Key Points
High caseloads, broad individual discretion, and limited training opportunities mean that prosecution is all too often a series of quick decisions based on rules of thumb and gut-level analyses of cases that can lead to disparate results. If this environment does not exacerbate racial and ethnic disparities or mass incarceration, at the very least, it is not conducive to remedying those issues either.
Prosecutors need to adopt new strategies to guide these decisions and nudge outcomes in a more fair and consistent direction. The introduction of a simple checklist at key decisions – charging, pretrial release, and sentencing recommendations – could potentially force line prosecutors to slow down, consider additional mitigating or exculpatory factors, and attempt to place each decision and case into a broader systemic context.
This kind of checklist could improve the consistency of prosecution, encourage prosecutors to exercise greater restraint, and help reduce the problems of over-incarceration and racial disparities.

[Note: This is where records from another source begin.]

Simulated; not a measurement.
{"formula": "Ca3Zn3Si", "space_group": "C2/m", "property": "relaxed structure and formation energy", "method": {"name": "r²SCAN", "program": "dft", "known_error": "On alloys and other crystals with few anions or none in our tests, it missed measured formation enthalpies by 0.05 eV per atom and volumes by 1.5% on average. Its competing phases and elements may have used any of our builds. Put on one zero, their energies agreed within 0.13 meV per atom in nine of ten, but about one magnetic run in fifty ended in another state."}, "notes": ["A learned potential took the relaxation's first steps, and DFT finished it. No distortion of lower symmetry was looked for, except any that an order of spins or orbitals brings, so the crystal may be unstable against one.", "The hull is built from a list of measured and predicted phases of these elements, in the same method. Most of those were relaxed by a learned potential and then loosely by DFT, which in a few left the potential's cell as it was.", "The states at the Fermi level are averaged over about 0.1 eV.", "A label such as Ca1 counts that element's sites, in the structure's order.", "The formation energy is relative to fcc Ca, hcp Zn and diamond Si.", "Our list of phases has no other structure of this formula, so none was compared."], "structure": {"cell": {"a": 10.655, "b": 4.272, "c": 15.043, "beta": 108.4}, "sites": [["Ca", "4i", 0.043, 0, 0.392], ["Ca", "4i", 0.1033, 0, 0.9184], ["Ca", "4i", 0.2609, 0, 0.2376], ["Zn", "4i", 0.3598, 0, 0.4628], ["Zn", "4i", 0.401, 0, 0.9228], ["Zn", "4i", 0.4409, 0, 0.7633], ["Si", "4i", 0.2518, 0, 0.6107]], "relaxed_in": "r²SCAN", "before_relaxation": {"source": "a calculated one from the Alexandria database", "space_group": "C2/m", "cell": {"a": 10.805, "b": 4.266, "c": 15.152, "beta": 108.63}, "sites": [["Ca", "4i", 0.039, 0, 0.391], ["Ca", "4i", 0.1052, 0, 0.9181], ["Ca", "4i", 0.2573, 0, 0.2387], ["Zn", "4i", 0.3579, 0, 0.4627], ["Zn", "4i", 0.399, 0, 0.9223], ["Zn", "4i", 0.4488, 0, 0.7628], ["Si", "4i", 0.2544, 0, 0.611]]}}, "values": {"formation_energy_eV_per_atom": -0.345, "energy_above_hull_meV_per_atom": 67, "cohesive_energy_eV_per_atom": 2.54, "band_gap_eV": 0.0, "states_at_fermi_level_per_eV_per_atom": 0.54, "unenhanced_sommerfeld_coefficient_mJ_per_K2_per_mol_of_atoms": 1.27, "density_g_per_cm3": 3.52, "volume_Å3_per_atom": 23.21, "magnetic_order": "none", "dimensions_of_bonding": 3, "is_polar": false, "nearest_neighbours_Å": {"Zn–Si": 2.52, "Zn–Zn": 2.57, "Ca–Zn": 3.0}, "neighbours": {"Ca1": "7 Zn at 3.00 to 3.29 Å, 4 Si (2 at 3.07, 1 at 3.13 and 1 at 3.34 Å) and 4 Ca (1 at 3.64, 1 at 3.77 and 2 at 3.82 Å)", "Ca2": "7 Zn at 3.05 to 3.23 Å and 6 Ca (3 at 3.78, 1 at 3.85 and 2 at 3.94 Å)", "Ca3": "6 Zn at 3.03 to 3.28 Å, 2 Si at 3.16 Å and 6 Ca at 3.77 to 3.85 Å", "Zn1": "3 Si (2 at 2.52 and 1 at 2.81 Å), 1 Zn at 2.84 Å and 6 Ca at 3.00 to 3.29 Å", "Zn2": "2 Zn at 2.57 and 2.60 Å (121° apart) and 7 Ca at 3.05 to 3.28 Å", "Zn3": "1 Si at 2.53 Å, 1 Zn at 2.57 Å (Si–Zn–Zn 122°) and 7 Ca at 3.03 to 3.23 Å", "Si": "4 Zn (2 at 2.52, 1 at 2.53 and 1 at 2.81 Å) and 6 Ca at 3.07 to 3.34 Å"}, "shortest_distances_of_other_pairs_Å": {"Si–Si": 3.95}, "lowest_mixture_of_other_formulas": [{"formula": "CaZn2", "space_group": "Imma", "share_of_atoms": 0.571, "formation_energy_eV_per_atom": -0.318, "structure_is_from": "the Materials Project"}, {"formula": "Ca2Si", "space_group": "Pnma", "share_of_atoms": 0.286, "formation_energy_eV_per_atom": -0.544, "structure_is_from": "the Materials Project"}, {"formula": "CaZnSi", "space_group": "P6_3/mmc", "share_of_atoms": 0.143, "formation_energy_eV_per_atom": -0.53, "structure_is_from": "the Materials Project"}], "energy_above_that_mixture_meV_per_atom": 67}, "notes_on_the_results": {"notes": ["No lower state came from starting with parallel or opposed spins."]}, "run_times": {"relaxation_and_ground_state": ["The learned potential PET-MAD, first guess at the structure, which DFT may not use (14 atoms): 8 s on 4 vCPUs (Intel Xeon).", "r²SCAN single point, 2 runs (14 atoms): 18 s (120 k-points, light settings) and 35 s (36 k-points, spin-polarised) on 4 vCPUs (AMD EPYC).", "r²SCAN single point, 10 runs (14 atoms): from 15 s to 26 s (both of those: 120 k-points, spin-polarised, light settings) on 16 vCPUs (AMD EPYC), summing to 3.1 min.", "r²SCAN relaxation (14 atoms, 120 k-points, 6 steps): 19 s on 16 vCPUs (AMD EPYC).", "r²SCAN single point with band energies (14 atoms, 144 k-points, bands at 236 k-points): 30 s on 16 vCPUs (AMD EPYC).", "Together these used 67 vCPU-minutes."]}}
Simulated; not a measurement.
{"formula": "ScNi6P4", "space_group": "P-6m2", "property": "relaxed structure and formation energy", "method": {"name": "r²SCAN", "program": "dft", "known_error": "On compounds other than oxides and halides in our tests, it missed measured formation enthalpies by 0.06 eV per atom and volumes by 1.6% on average. Its competing phases and elements may have used one too. Put on one zero, their energies agreed within 0.13 meV per atom in nine of ten, but about one magnetic run in fifty ended in another state."}, "notes": ["A learned potential took the relaxation's first steps, and DFT finished it. No distortion of lower symmetry was looked for, except any that an order of spins or orbitals brings, so the crystal may be unstable against one.", "The hull is built from a list of measured and predicted phases of these elements, in the same method. Most of those were relaxed by a learned potential and then loosely by DFT, which in a few left the potential's cell as it was.", "In our tests the cohesive energies of 22 transition metals missed by 0.4 eV per atom on average, and a compound carries its elements' errors in proportion.", "The states at the Fermi level are averaged over about 0.1 eV.", "A label such as Ni1 counts that element's sites, in the structure's order.", "The formation energy is relative to hcp Sc (ferromagnetic in r²SCAN, unlike the real metal; the moments lower that metal by about 40 meV per Sc atom), ferromagnetic fcc Ni and black P (measured enthalpies usually start from red P or else from white P, which lies higher).", "Our list of phases has no other structure of this formula, so none was compared."], "values": {"formation_energy_eV_per_atom": -0.717, "energy_above_hull_meV_per_atom": 57, "cohesive_energy_eV_per_atom": 4.85, "band_gap_eV": 0.0, "states_at_fermi_level_per_eV_per_atom": 0.38, "unenhanced_sommerfeld_coefficient_mJ_per_K2_per_mol_of_atoms": 0.9, "density_g_per_cm3": 6.66, "volume_Å3_per_atom": 11.81, "magnetic_order": "none", "dimensions_of_bonding": 3, "is_polar": false, "nearest_neighbours_Å": {"Ni–P": 2.19, "Sc–P": 2.73}, "neighbours": {"Sc": "6 P at 2.73 Å, 6 Ni at 2.87 Å and 2 Sc at 3.49 Å [ScP₆ trigonal prism; 6 more Ni at 3.30 Å]", "Ni1": "5 P (1 at 2.31 and 4 at 2.36 Å) and 6 Ni (2 at 2.56 and 4 at 2.68 Å)", "Ni2": "4 P (2 at 2.19 and 2 at 2.31 Å), 6 Ni (2 at 2.61 and 4 at 2.68 Å) and 2 Sc at 2.87 Å [NiP₄ tetrahedron, angles 98 to 112°]", "P1": "9 Ni at 2.31 Å", "P2": "6 Ni (2 at 2.19 and 4 at 2.36 Å) and 2 Sc at 2.73 Å"}, "lowest_mixture_of_other_formulas": [{"formula": "Sc2Ni12P7", "space_group": "P-6", "share_of_atoms": 0.904, "formation_energy_eV_per_atom": -0.796, "structure_is_from": "the Materials Project"}, {"formula": "NiP2", "space_group": "Pnnm", "share_of_atoms": 0.086, "formation_energy_eV_per_atom": -0.436, "structure_is_by_analogy": true}, {"formula": "ScP", "space_group": "Fm-3m", "share_of_atoms": 0.01, "formation_energy_eV_per_atom": -1.693, "structure_is_from": "the Materials Project"}], "energy_above_that_mixture_meV_per_atom": 57}, "structure": {"cell": {"a": 6.554, "c": 3.491}, "sites": [["Sc", "1a", 0, 0, 0], ["Ni", "3j", 0.5366, 0.4634, 0], ["Ni", "3k", 0.2004, 0.7996, 0.5], ["P", "1c", "1/3", "2/3", 0], ["P", "3k", 0.8156, 0.1844, 0.5]], "relaxed_in": "r²SCAN", "before_relaxation": {"source": "a calculated one from the Alexandria database", "space_group": "P-6m2", "cell": {"a": 6.597, "c": 3.522}, "sites": [["Sc", "1a", 0, 0, 0], ["Ni", "3j", 0.5363, 0.4637, 0], ["Ni", "3k", 0.2002, 0.7998, 0.5], ["P", "1c", "1/3", "2/3", 0], ["P", "3k", 0.8151, 0.1849, 0.5]]}}, "notes_on_the_results": {"notes": ["Through its 6 P, Sc shares faces with 2 Sc, edges with 12 Ni, and corners with 12 Ni. Through its 5 P, Ni1 shares edges with 2 Sc and 8 Ni, and corners with 4 Sc and 12 Ni (Ni–P–Ni 120 to 132°). Through its 4 P, Ni2 shares edges with 2 Sc and 6 Ni, and corners with 14 Ni (Ni–P–Ni 98 to 142°).", "The relaxed crystal is itself among the listed phases, one from Alexandria.", "No lower state came from starting with parallel spins."]}, "run_times": {"relaxation_and_ground_state": ["The learned potential PET-OMat, first guess at the structure, which DFT may not use (11 atoms): 7 s on 4 vCPUs (Intel Xeon).", "r²SCAN single point, 5 runs (11 atoms): from 11 s (270 k-points, light settings) to 27 s (896 k-points) on 4 vCPUs (AMD EPYC), summing to 1.7 min.", "r²SCAN relaxation (11 atoms, 396 k-points, 4 steps): 10 s on 16 vCPUs (AMD EPYC).", "r²SCAN single point with band energies (11 atoms, 396 k-points, bands at 158 k-points): 14 s on 16 vCPUs (AMD EPYC).", "Together these used 14 vCPU-minutes."]}}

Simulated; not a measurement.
{"molecule": "SiMe3(NHtBu)", "what": "The cross section and rate for the ionisation of (tert-butylamino)trimethylsilane by electrons, with its polarisability, in the gas", "formula": "C7H19NSi", "ligands": {"Me": "methyl", "NHtBu": "tert-butylamido"}, "about": "Each species is calculated as one molecule in vacuum, in its lowest form found. Molecules are chosen to fill series, and some have never been made.", "series": ["The ions of MMe3(NHtBu), in the gas", "The ions of Si(NHtBu)X3, in the gas", "The ions of SiMe3X, in the gas", "The ions of SiMeₙ(NHtBu), in the gas"], "method": {"structure": "The lowest form found of the neutral, a singlet, from starts that the learned potential OrbMol-v2 proposed. It was relaxed in ωB97X-D3(BJ), in PySCF.", "cross_section": "The binary-encounter-Bethe (BEB) model of Kim and Rudd (Phys. Rev. A 50, 3954), a formula with no fitted constant, on the binding and kinetic energies of Hartree–Fock orbitals from PySCF 2.15.1. Those are in def2-TZVP. The highest level is moved to ωB97M-V's vertical ionisation energy, and the others keep Hartree–Fock's, which are often too deep. The rates depend strongly on those levels, so they're rougher than the peak. It's the total over all the ions that a collision gives, but leaves out excitation followed by autoionisation. Atoms beyond Ne have that basis uncontracted, and SBKJC core potentials, after Huo and Kim (Chem. Phys. Lett. 319, 576). Ionisation from those cores is left out.", "dipole_and_polarisability": "ωB97M-V without its VV10 term, in PySCF, with all electrons in x2c-TZVPPall and diffuse functions. The polarisability is the electronic part alone, from the dipole in small static fields."}, "checks_against_measurements": ["On 21 measured peak cross sections of main-group molecules (organics, etchants and a few radicals), BEB is off by a mean of 1.41 Å² (15.7%), which passes the limit of 20% that was set beforehand, as do its trends. It had no case like this one, so this counts as unchecked.", "The rates, and the cross sections away from the peak, aren't checked.", "On 16 measured polarisabilities (of hydrides, halides, three metallocenes and OsO4), ωB97M-V is off by a mean of 0.31 Å³ (3.6%), which passes the limit of 6% that was set beforehand, as do its trends. It had no case like this one, so this counts as unchecked."], "vertical_ionisation_energy_eV": {"ωB97M-V": 8.31, "PBE0-D3(BJ)": 8.05, "r²SCAN-D4": 7.92, "B2GP-PLYP-D3(BJ)": 8.3}, "Hartree–Fock_orbitals_[binding_eV,kinetic_eV,electrons]": [[9.7, 42.4, 2, "moved to the ionisation energy"], [11.6, 29.8, 4], [12.3, 36.6, 2], [13.1, 33.8, 4], [14.0, 29.0, 4], [14.3, 27.0, 6], [14.8, 26.8, 4], [15.1, 24.2, 4], [15.4, 24.5, 2], [16.0, 24.7, 2], [16.5, 26.4, 2], [17.3, 28.1, 2], [18.1, 28.1, 2], [20.5, 36.7, 2], [25.0, 33.6, 6], [25.3, 34.4, 2], [26.0, 30.0, 2], [27.9, 39.2, 2], [32.1, 42.9, 2], [305.0, 435.9, 14], [422.2, 601.8, 2]], "BEB_cross_section_Å²": {"10 eV": 0.293, "12 eV": 0.705, "15 eV": 2.45, "20 eV": 8.02, "30 eV": 16.2, "50 eV": 23.1, "70 eV": 24.6, "100 eV": 23.9, "200 eV": 18.9, "500 eV": 11.0, "1000 eV": 6.63}, "its_peak": {"eV": 74, "Å²": 24.6}, "BEB_rate_coefficient_for_Maxwellian_electrons_m³_per_s": {"kT = 2 eV": {"value": 5.1e-16, "with_the_methods'_highest_and_lowest_ionisation_energies": [5.1e-16, 6.1e-16]}, "kT = 3 eV": {"value": 4.1e-15, "with_the_methods'_highest_and_lowest_ionisation_energies": [4.1e-15, 4.5e-15]}, "kT = 5 eV": {"value": 2.9e-14, "with_the_methods'_highest_and_lowest_ionisation_energies": [2.9e-14, 3e-14]}, "kT = 10 eV": {"value": 1.6e-13, "with_the_methods'_highest_and_lowest_ionisation_energies": [1.6e-13, 1.6e-13]}}, "in_ωB97M-V": {"dipole_moment_D": 0.58, "mean_polarisability_Å³": 18.1}, "atoms_in_ωB97X-D3(BJ)_Å": "Si 0.000 0.000 0.000; C 1.254 -1.306 0.500; H 2.172 -0.844 0.898; H 1.534 -1.917 -0.373; H 0.862 -1.991 1.268; C -1.476 -0.884 -0.743; H -1.168 -1.423 -1.655; H -2.263 -0.166 -1.022; H -1.916 -1.622 -0.056; C 0.765 1.104 -1.305; H 1.664 1.616 -0.924; H 1.067 0.513 -2.184; H 0.053 1.872 -1.646; C 0.361 0.575 3.563; C -0.863 0.791 2.655; C -1.741 -0.463 2.668; C -1.678 1.985 3.170; N -0.445 1.078 1.279; H 0.956 -0.282 3.214; H 0.061 0.387 4.607; H 1.010 1.466 3.550; H -2.087 -0.678 3.691; H -1.185 -1.346 2.314; H -2.622 -0.327 2.022; H -2.011 1.823 4.208; H -2.563 2.146 2.536; H -1.071 2.906 3.151; H -0.035 1.999 1.201", "run_times": ["ωB97X-D3(BJ) relaxations of a neutral species, with its vibrations, and its single points in four functionals and with spin–orbit coupling, and its ions at that structure, its Hartree–Fock orbitals and its dipole in small fields, in PySCF (28 atoms): 1,715 s on 8 vCPUs (AMD EPYC)."]}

Further, lead prosecutors would be able to harness the information from these checklists to make policy more iterative and adaptive.
A prosecutor decision checklist would operate at two levels. First, it would force line prosecutors to pause briefly in the administration of justice and consider each decision in the context of larger criminal justice goals. Second, the information collected could inform office-wide policy, with lead prosecutors using them as part of a policy feedback loop to improve prosecutorial practices more broadly.